Remember the 2015 Met Gala, when Rihanna wore that yellow dress, the fifty-five-pound empress’s cape which fluttered across the red carpet and left the Wintour congregation starry-eyed? Or perhaps you know of the domed golden gown, the Da Jing, that featured in the Metropolitan Museum of Arts’ ‘China: Through the Looking Glass’ exhibit. Well, this embroidered regal whirlpool pulsating with heritage and artisanship leaves one name on the lips of every onlooker: Guo Pei. Yet, despite her designs being shown at Paris Fashion Week, her creative army of 300 embroiderers and 200 designers in mainland China, and the generous spread of awards in her workshop, Rose Studio, Pei has had to overcome definite hurdles.
In an interview with the Wall Street Journal, Pei recalls an international media interview that she gave twenty years ago, and how she was told not to introduce herself as a Chinese designer but ‘just a designer’. When she showcased her work alongside Chanel and Dior at Paris Fashion Week, she was only the second Chinese artist to do so. She also tells the Journal that while she was growing up around the time of the Cultural Revolution in the 1960s, fashion designers were thought to be seamstresses in China, and that ‘no-one knew that clothes were supposed to be designed’.
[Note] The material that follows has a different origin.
Calculated properties

When Pt3SeS5 (space group R3) is calculated with PBE+D3(BJ), the formation energy is -0.4 eV/atom. We ran PBEsol on the (1 0 0) surface plane of rutile MgF2 (6.9 Å film) and found that its mean distance to the nearest neighbour is 1.939 Å, its distance between the film's outermost nuclei is 6.580 Å and its shortest distance between two atoms is 1.905 Å. We ran PW91 on a substitutional Ir impurity at the Pt site in half-Heusler MnPtSn (space group F-43m) (25% Ir) and found that its density of states within about 0.4 eV of the Fermi level is 0.636 states/eV per atom, its spin polarisation near the Fermi level is -21.13 %, its net spin moment of the cell is 14.47 μB and its largest spin moment on one atom is 4.043 μB. We ran HSE06 on Ba3ZrTi2O9 (space group Amm2) and found that its theoretical widest gap near the Fermi level is 4.199 eV and its theoretical gap between filled and empty levels is 4.199 eV. We ran PBEsol on Pb1 Sn1 (space group R-3m) (remark: doubtful: the k-mesh, or the interpolation on it, may be too coarse) and found that its density of states within about 0.4 eV of the Fermi level is 0.703 states/eV per atom. We ran PBE on Bi substituting for Zn (6-fold site) in Zn2Sn3O8 (space group P63mc) (1 in 4) (remark: doubtful) and found that its substitution energy is 1.3 eV. We ran PBEsol on a substitutional S impurity at the Bi site in Bi1 Sb1 Tl2 (space group P4/mmm) (1 in 8) and found that its lattice constant a is 4.659 Å, its lattice constant c is 5.296 Å, its mean distance from the doped site to its 12 nearest neighbours is 3.357 Å and its change in volume per atom is -1.697 %. When the (0 0 1) surface plane of Cr2 Ge6 Mo1 (space group C222) (6.7 Å film) is calculated with MACE-MPA-0 (machine-learned potential), the surface energy is 0.8 J/m2. We ran LDA on a substitutional C impurity at the N site in willemite-II Si3N4 (space group I-43d) (6.25% C) and found that its net spin moment of the cell is 1 μB and its largest spin moment on one atom is 0.736 μB. When the (10-10) surface of ScAlN2 (space group R-3m) (3.5 Å film) is calculated with PBEsol, the surface energy is 2.4 J/m2. We ran PET-MAD-S 1.6 (machine-learned potential) on S2 Sn1 (space group Fd-3m) and found that its volume is 24 Å³/atom. We ran HSE06@PBE on a sheet of orthorhombic GeS (space group Pnma) (2 layers) and found that its theoretical band gap is 2.1 eV. In experiments on GeS (Pnma), the band gap is 1.6 eV (nanostructure, 60 layers, absorption edge). When the (0 0 1) surface plane of lacunar spinel Mo4GaS8 (space group F-43m) (4.8 Å film) is calculated with AM05 (remark: doubtful: it includes the strain energy of another functional's geometry), the surface energy is 0.5 J/m2. We ran PBEsol on a substitutional Ge impurity at the Al site (next to 1 Cu and 6 Pt) in Al4 Cu1 Pt3 (space group R3) (1 in 16) and found that its lattice constant a is 6.866 Å, its lattice constant c is 8.372 Å, its mean distance from the doped site to its 7 nearest neighbours is 2.613 Å and its change in volume per atom is 0.444 %. We ran PET-MAD-S 1.6 (machine-learned potential) on the (11-20) surface plane of Ga2 In1 Sb3 (space group P3m1) (4.4 Å film) and found that its surface energy is 0.4 J/m2. When ZrTi3SO7 (space group Cm) is calculated with PBEsol, the density is 4.032 g/cm³, the mean distance to the nearest neighbour is 1.918 Å, the lattice constant a is 10.65 Å, the lattice constant b is 3.986 Å, the lattice constant c is 7.952 Å and the β of the conventional cell is 112.5 °. We ran PBEsol on the (0 1 0) surface plane of Cd1 O2 Zn1 (space group Pmn2_1) (18.3 Å film) and found that its mean distance to the nearest neighbour is 1.988 Å, its distance between the film's outermost nuclei is 17.09 Å and its shortest distance between two atoms is 1.907 Å. We ran PBE on a neutral O vacancy (next to 1 Ge, 1 Hf and 1 Sn) in Hf2SnGeO8 (space group Immm) (36-atom cell, from the pure elements) (remark: doubtful: it includes the strain energy of another functional's geometry) and found that its formation energy is 4.3 eV. When Ag5 Cu1 Sn2 (space group Pmm2) is calculated with PET-OMat-S (machine-learned potential), the formation energy is 0.0 eV/atom. When VCo2Sn (space group Fm-3m) is calculated with WC (remark: doubtful: the smearing may have much effect on the result), the magnetic moment is 0.7 μB/atom. Experimentally, VCo2Sn (Fm-3m) has a saturation moment per atom of 0.302 μB (L2_1 Heusler). We ran PBE on the (100) surface of NiFe (space group C2/m) (16.5 Å film) and found that its density of states within about 0.2 eV of the Fermi level is 0.987 states/eV per atom, its spin polarisation near the Fermi level is -66.97 % and its largest spin moment on one atom is 2.822 μB. We ran PET-OMat-S (machine-learned potential) on Ta3Hf4TiSi8 (space group Pmm2) and found that its highest zone-centre vibration of the computed cell is 374.0 cm⁻¹. We ran LDA on the (1 0 0) surface plane of B1 Ni2 (space group I4/mcm) (7.5 Å film) and found that its density of states within about 0.2 eV of the Fermi level is 0.695 states/eV per atom. We ran PBEsol on the (1 1 0) surface plane of sphalerite-type CdSe (4.3 Å film) and found that its mean distance to the nearest neighbour is 2.564 Å, its distance between the film's outermost nuclei is 2.607 Å and its shortest distance between two atoms is 2.564 Å. When a neutral vacant O site (4-fold site) in La2 O3 (space group P-3m1) (under -1% of biaxial strain in the (0001) plane, 30-atom cell, La-rich) is calculated with PBE (remark: doubtful: it includes the strain energy of another functional's geometry), the formation energy is 0.8 eV. When a substitutional S impurity at the P site in zinc-blende AlP (space group F-43m) (1 in 16) is calculated with PW91 (remark: doubtful), the net spin moment of the cell is 0.000 μB and the largest spin moment on one atom is 0.000 μB. When C1 Ge1 Pb2 (space group R3m) is calculated with PET-MAD-S 1.6 (machine-learned potential), the volume is 25 Å³/atom. We ran PBE on the (0 1 0) surface plane of monoclinic YNbO4 (10.9 Å film) and found that its electron affinity is 3.4 eV. When Al3 In2 P5 (space group Imm2) is calculated with RPBE+D3(BJ), the theoretical smallest direct gap is 1.764 eV. When Ga3 In1 S2 Se2 (space group P3m1) is calculated with LDA, the theoretical widest gap near the Fermi level is 0.486 eV and the theoretical gap between filled and empty levels is 0.486 eV. When the (11-20) surface of Ca2N (space group R-3m) (8.9 Å film) is calculated with LDA, the density of states within about 0.2 eV of the Fermi level is 0.348 states/eV per atom. We ran PBEsol on a substitutional Mn impurity at the Cd site (next to 1 Se and 3 Te) in Cd2 Hg1 Se1 Te2 (space group P3m1) (1 in 8) (remark: doubtful: the moment doesn't fit the electron count, so bands are partly filled on this k-mesh) and found that its net spin moment of the cell is 4.89 μB and its largest spin moment on one atom is 4.109 μB.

Meanwhile, Pei has just showcased one of her most captivating collections: Fall 2019 ‘Alternate Universe’. Magically spun from a sustainable pineapple hemp fabric, the show doesn’t fail to show typical Pei opulence, with creations such as the Siamese-twin Marie Antoinette dress and the final piece, the sunburst flower-wall dress, which took seven years to complete.
We can see that in the face of adversity, Pei continues to flourish. Talking about the flurry of omelet memes of Rihanna’s dress, for instance, she smiles at the Wall Street Journal camera and laughs, glowing with admiration at ‘how these people can be so creative’. Essential to her work is preserving Chinese heritage; her embroidery has a strong link with the past Chinese royal family. To Pei, the inheritance of intangible cultural heritage is akin to blood lineage, and the strength of this reflection in her work is why she will only continue to power forward in the fashion world.